Task list:
**1)** According to the slides on navigational RDF queries below, what does the Resource Description Framework define? Answer in a few words.
**2)** Decide whether each statement agrees with the slides on navigational RDF queries, replying yes or no to each and quoting the deciding words exactly: (a) Relational databases make information easy to share. (b) In a Web-like approach, documents can be navigated across different servers. (c) In Linked Data, IRIs copy data instead of linking it.

Selected passage:
————————

Evaluating Navigational RDF Queries over Web

Baier, Daroch, Reutter and Vrgoc

CIWS & PUC Chile

Created: 2017-07-05 Wed 23:23

Introduction

Motivation

Sharing across databases

Information on relational databases is hard to share
- Different format, schema and access policies
- Sharing problems cause data to become outdated
A different approach is needed

A Web-like approach

The Web provides linked documents with human readable information

Documents are linked
- Real owners can update the data
- Documents can be navigated across different servers
It's distributed
- Can scale-out

Linked Data

One Database to rule them all

LD movement proposes a way to model data that can be linked and distributed

A Graph made of IRIs and strings
- IRIs link data instead of copying it
- Uses IRIs as data identifiers
- Uses IRIs as relation identifiers
  - And suggests collection of relations to use

Resource Description Framework

Defines the layout of the data

An RDF triple is a tuple \((S, P, O)\)

————————

Material provided:

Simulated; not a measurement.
{"formula": "NbVO4", "space_group": "Cmm2", "property": "magnetocrystalline anisotropy and orbital moments", "method": {"name": "r²SCAN with spin–orbit coupling, by second variation with a local stand-in for r²SCAN's exchange–correlation kernel in the spins' response", "program": "dft", "known_error": "On insulators with first-row d³ or high-spin d⁵ ions in our tests, it missed the measured anisotropy by up to 0.35 meV per magnetic atom."}, "notes": ["The finest k-mesh has 2,304 points, with 83 empty bands and a smearing of 0.1 eV.", "An element's sites are numbered as they come in the structure.", "The remaining notes are on the crystal's structure and ground state.", "In our tests on oxides, the gap in r²SCAN with a U missed measured ones by 0.5 eV on average, and was about as often too wide as too narrow.", "r²SCAN+U can choose the wrong magnetic order, or give one to a crystal that really has none."], "caution": "Some of these results are doubtful; see the notes after them.", "structure": {"cell": {"a": 6.504, "b": 6.677, "c": 3.077}, "sites": [["Nb", "2a", 0, 0, 0], ["V", "2b", 0, 0.5, 0.4561], ["O", "4d", 0.3003, 0, 0.9463], ["O", "4e", 0, 0.1953, 0.4558]], "relaxed_in": "r²SCAN+U (U = 1 eV on V)", "starting_structure": "a calculated one from the Materials Project"}, "values": {"anisotropy_constant_MJ_per_m3": null}, "ground_state": {"method": "r²SCAN+U", "program": "dft", "energy_above_hull_meV_per_atom": 34, "magnetic_order": "antiferromagnetic"}, "notes_on_the_results": {"notes": ["None of the figures below is given as a value, since r²SCAN loses the gap that the crystal has in its ground state.", "Spin–orbit coupling is added to the collinear state by second variation. In r²SCAN the spin moments within atomic spheres are V ±1.51, O1 ±0.03 μB. This calculation leaves out the U, so its moments and gap differ from the ground state's.", "The easiest direction comes out as [0.41 1 0]. Spins along [1 −0.39 0] cost 0.0213 meV per magnetic atom more, and along c, the hardest, 0.1808. The barrier between the first two is K = 0.051 MJ/m³, to within about 0.008 from the k-points and their smearing.", "Orbital moments within atomic spheres, in second variation, with the spins along [0.41 1 0] and then along [1 −0.39 0], and positive where parallel to the atom's spin: V −0.066 and −0.058 μB.", "In the calculated order, spins are parallel out to 3.08 Å, and opposed in half of the V–V pairs at 4.66 Å and in half at 5.58 Å. The real crystal's pattern can be another.", "The remaining notes are on the crystal's structure and ground state.", "The crystal lies 34 meV per atom above another structure of this formula, one from OQMD in space group C2/m."]}, "run_times": {"this_property": ["r²SCAN single point with force-theorem magnetic anisotropy, 3 runs (12 atoms, spin-polarised): from 33 s (120 k-points) to 4.0 min (288 k-points, 2,304-point k-mesh for the non-self-consistent bands) on 16 vCPUs (AMD EPYC), summing to 5.9 min.", "pymatgen, Ewald sums of magnetic dipoles: 1 s on 4 vCPUs (AMD EPYC).", "Together these used 94 vCPU-minutes."]}}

————————

Answers provided:
**1)** The layout of the data.

**2)** (a) No: "Information on relational databases is hard to share". (b) Yes: "Documents can be navigated across different servers". (c) No: "IRIs link data instead of copying it".